Working with our clients, we often face tasks that rely on use of text as input. In this issue of the Brainhint blog, I would like to cover the topic a little bit more extensively.
One of the major challenges in the development of artificial intelligence algorithms is poor data quality or very limited amount of data. In the case of text data, there is an additional problem due to the heterogeneity of its form. Data from sources such as mailboxes, comments or answers to open questions in surveys, often contain many spelling mistakes, simple typos and are often inaccurately written.
To do list
Before we proceed to testing various machine learning algorithms to determine which one will give the best results, we need to normalise the data. Simple machine learning algorithms require simple input. The simplest text classifier accepts a multidimensional vector as input. The number of dimensions of the input vector corresponds to the number of unique words in the learning set. It should be noted that the word "teach" and the word "teaching" are considered by the algorithm as 2 completely different words. Normalisation of text data includes, among others:
- normalisation of letter size - by default, all data should be written in lowercase,
- depending on the expected result - deleting digits,
- removing punctuation and whitespace characters (often called noise removal),
- deleting stop words, i.e. words that are very popular and bear no significant value (for example "the", "a", "on", "is", "all" in English),
- optional removal of names, surnames and proper names,
- correcting typos based on similarity to words in the dictionary,
- stemming - the process of reducing inflected (or sometimes derived) words to their word stem,
- lemmatization - the process of transforming a word to its basic form; this process is carried out based on specially prepared dictionaries,
- parts of the speech tagging - assigning to each word the corresponding part of speech; in addition, in the case of nouns, words can be marked as places / persons.
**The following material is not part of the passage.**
-9.87, 25.82], [-4.8, -2.04, 26.03], [-14.48, -12.55, 26.18], [-5.35, -6.02, 26.55], [-13.23, -8.62, 26.84], [-6.4, -0.1, 26.73], [-3.69, -4.12, 27.47], [-5.12, -11.07, 27.58], [-13.28, -13.94, 27.76], [-11.83, -7.29, 28.33], [-2.08, -2.22, 28.44], [-3.42, -9.76, 28.75], [-15.06, -15.04, 28.98], [-2.88, -6.03, 29.38], [-11.09, -3.08, 29.86], [-12.61, -11.73, 29.0], [-3.34, -0.82, 30.04], [-11.64, -11.83, 31.35], [-11.82, -5.38, 30.94], [-5.07, -2.35, 31.16], [-11.48, -14.25, 30.51], [-11.65, -12.98, 45.02], [-8.04, -12.99, 44.72], [-9.84, -9.82, 43.92], [-7.14, -14.57, 42.13], [-7.14, -11.41, 42.13], [-9.83, -12.99, 42.13], [-9.85, -9.82, 40.29], [-11.64, -12.99, 39.64], [-8.03, -12.99, 39.0], [-10.74, -8.24, 37.14], [-10.73, -11.41, 37.15], [-8.03, -9.82, 37.14], [-8.06, -12.87, 35.37], [-9.88, -9.75, 34.57], [-11.69, -13.08, 34.0], [-9.04, -11.39, 32.13], [-8.97, -14.54, 32.48], [-11.76, -9.38, 32.13], [-6.25, -9.82, 45.02], [-13.44, -9.82, 44.72], [-4.44, -6.65, 43.92], [-12.54, -11.4, 42.13], [-12.54, -8.24, 42.13], [-4.43, -9.82, 42.13], [-4.45, -6.65, 40.29], [-6.24, -9.83, 39.64], [-13.43, -9.82, 39.0], [-5.34, -5.07, 37.14], [-5.33, -8.24, 37.15], [-2.63, -6.65, 37.14], [-13.49, -9.76, 35.29], [-4.44, -6.65, 34.5], [-6.25, -9.7, 33.8], [-3.73, -8.14, 31.06], [-14.27, -11.31, 32.12], [-6.28, -6.76, 32.05], [-6.25, -3.48, 45.02], [-2.64, -3.48, 44.72], [-4.44, -0.31, 43.92], [-1.74, -5.06, 42.13], [-1.74, -1.9, 42.13], [-4.43, -3.48, 42.13], [-4.45, -0.32, 40.29], [-6.24, -3.49, 39.64], [-2.63, -3.48, 39.0], [-10.74, -14.58, 37.14], [-5.33, -1.9, 37.15], [-2.63, -0.31, 37.14], [-2.65, -3.53, 35.58], [-4.42, -0.28, 34.82], [-6.18, -3.63, 33.8], [-3.11, -1.73, 32.7], [-3.55, -4.85, 32.02], [-6.29, -0.4, 32.59], [-11.65, -6.65, 45.02], [-8.04, -6.65, 44.72], [-9.84, -3.48, 43.92], [-7.14, -8.23, 42.13], [-7.14, -5.07, 42.13], [-9.83, -6.65, 42.13], [-9.85, -3.48, 40.29], [-11.64, -6.66, 39.64], [-8.03, -6.65, 39.0], [-10.74, -1.9, 37.14], [-10.73, -5.07, 37.15], [-8.03, -3.48, 37.14], [-8.03, -6.77, 35.24], [-9.68, -3.58, 34.76], [-11.76, -6.57, 33.89], [-9.16, -5.28, 32.29], [-8.91, -8.22, 31.4], [-11.65, -3.45, 32.75], [-0.85, -0.31, 45.02], [-8.04, -0.31, 44.72], [-4.44, -12.99, 43.92], [-7.14, -1.9, 42.13], [-12.54, -14.58, 42.13], [-9.83, -0.31, 42.13], [-4.45, -12.99, 40.29], [-0.84, -0.32, 39.64], [-8.03, -0.31, 39.0], [-5.34, -11.41, 37.14], [-5.33, -14.58, 37.15], [-13.43, -12.99, 37.14], [-8.04, -0.34, 35.45], [-4.4, -12.9, 34.67], [-0.7, -0.3, 34.26], [-14.47, -14.72, 32.31], [-8.74, -2.1, 32.2], [-6.42, -12.88, 32.5]], "relaxed_positions_A": [[-9.09, -4.25, 7.02], [-7.64, -2.04, 6.82], [-10.45, -15.63, 8.06], [-7.94, -6.46, 7.54], [-5.99, -3.36, 8.02], [-9.63, -7.77, 9.08], [-8.38, -0.87, 8.82], [-5.54, -13.68, 9.19], [-7.32, -4.95, 9.36], [-5.91, -9.89, 9.5], [-10.32, -2.04, 9.8], [-8.95, -12.55, 10.04], [-10.73, -5.83, 10.44], [-7.63, -8.68, 10.71], [-6.48, -15.8, 10.79], [-9.12, -3.95, 11.43], [-10.42, -11.1, 11.41], [-8.0, -13.87, 11.85], [-6.34, -7.17, 12.16], [-7.54, -1.96, 12.3], [-8.64, -9.9, 12.54], [-9.86, -15.1, 12.78], [-8.22, -5.94, 12.96], [-5.76, -3.22, 13.37], [-7.03, -11.88, 13.49], [-9.73, -7.92, 14.05], [-8.46, -0.75, 14.17], [-5.52, -13.87, 14.58], [-7.15, -4.71, 14.76], [-5.94, -9.9, 15.0], [-10.26, -1.98, 15.24], [-9.05, -12.63, 15.48], [-10.68, -5.94, 15.66], [-7.74, -8.67, 16.07], [-1.07, 0.0, 16.19], [-9.17, -3.96, 16.75], [-10.44, -11.14, 16.87], [-7.98, -13.86, 17.28], [-6.35, -7.18, 17.46], [-7.56, -1.98, 17.7], [-8.64, -9.9, 17.94], [-9.86, -15.1, 18.18], [-8.22, -5.94, 18.36], [-5.76, -3.22, 18.77], [-7.03, -11.88, 18.89], [-9.73, -7.92, 19.45], [-8.46, -0.75, 19.57], [-5.52, -13.87, 19.98], [-7.15, -4.71, 20.16], [-5.94, -9.9, 20.4], [-10.26, -1.98, 20.64], [-9.05, -12.63, 20.88], [-10.68, -5.94, 21.06], [-7.74, -8.67, 21.47], [-1.07, 0.0, 21.59], [-9.17, -3.96, 22.15], [-10.44, -11.14, 22.27], [-7.98, -13.86, 22.68], [-6.35, -7.18, 22.86], [-7.56, -1.98, 23.1], [-8.64, -9.9, 23.34], [-9.86, -15.1, 23.58], [-8.22, -5.94, 23.76], [-5.76, -3.22, 24.17], [-7.03, -11.88, 24.29], [-9.73, -7.92, 24.85], [-8.46, -0.75, 24.98], [-5.52, -13.87, 25.38], [-7.15, -4.71, 25.56], [-5.96, -9.88, 25.8], [-10.24, -2.0, 26.04], [-9.02, -12.62, 26.18], [-10.72, -5.92, 26.55], [-7.77, -8.62, 26.84], [-0.99, -0.08, 26.99], [-9.31, -3.87, 27.83], [-10.41, -11.13, 27.57], [-8.08, -13.96, 27.98], [-6.37, -7.18, 28.27],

Depending on the language of the normalised text, these tasks can be very simple or very complicated. In the case of popular and syntactically simple languages such as English, a lot of tools are available that allow for fast and accurate data processing. As far as Polish language is concerned, there are many difficulties however, which means that data processing takes much longer.
The main challenges are:
- grammatical complications - each word can be conjugated in dozens of different ways, which makes the lemmatization dictionaries become very extensive, in addition, variations of some words are homonymous with other words (e.g. “mam” as “I have” and “mam” as plural “mother” in genitive),
- due to the low popularity of the language, there are definitely fewer dictionaries and tools that facilitate text processing; this does not mean that there are no such tools, but they are definitely less convenient to use and not always completely reliable.
After normalizing the text data, it is worth choosing several random samples and compare the normalized text with the base text. When comparing, you have to pay close attention to:
- deleted words - whether words crucial for the meaning of the sentence have been deleted,
- can the content be understood despite the artificiality of the normalized sentence?
It is also a good practice to compile statistics on the most common words to assess whether these words are really of value in the task under consideration.
The above described process is more complicated than it seems, especially with more complex languages. Sometimes you must consider if some word is valuable, retrain model and check if your thoughts and guesses were true. In the last two months, we have learned a lot about Polish text classification. For one of our customers, our task was to classify every incoming electronic mail to one of 19 categories to help the organisation boost a high-quality customer experience.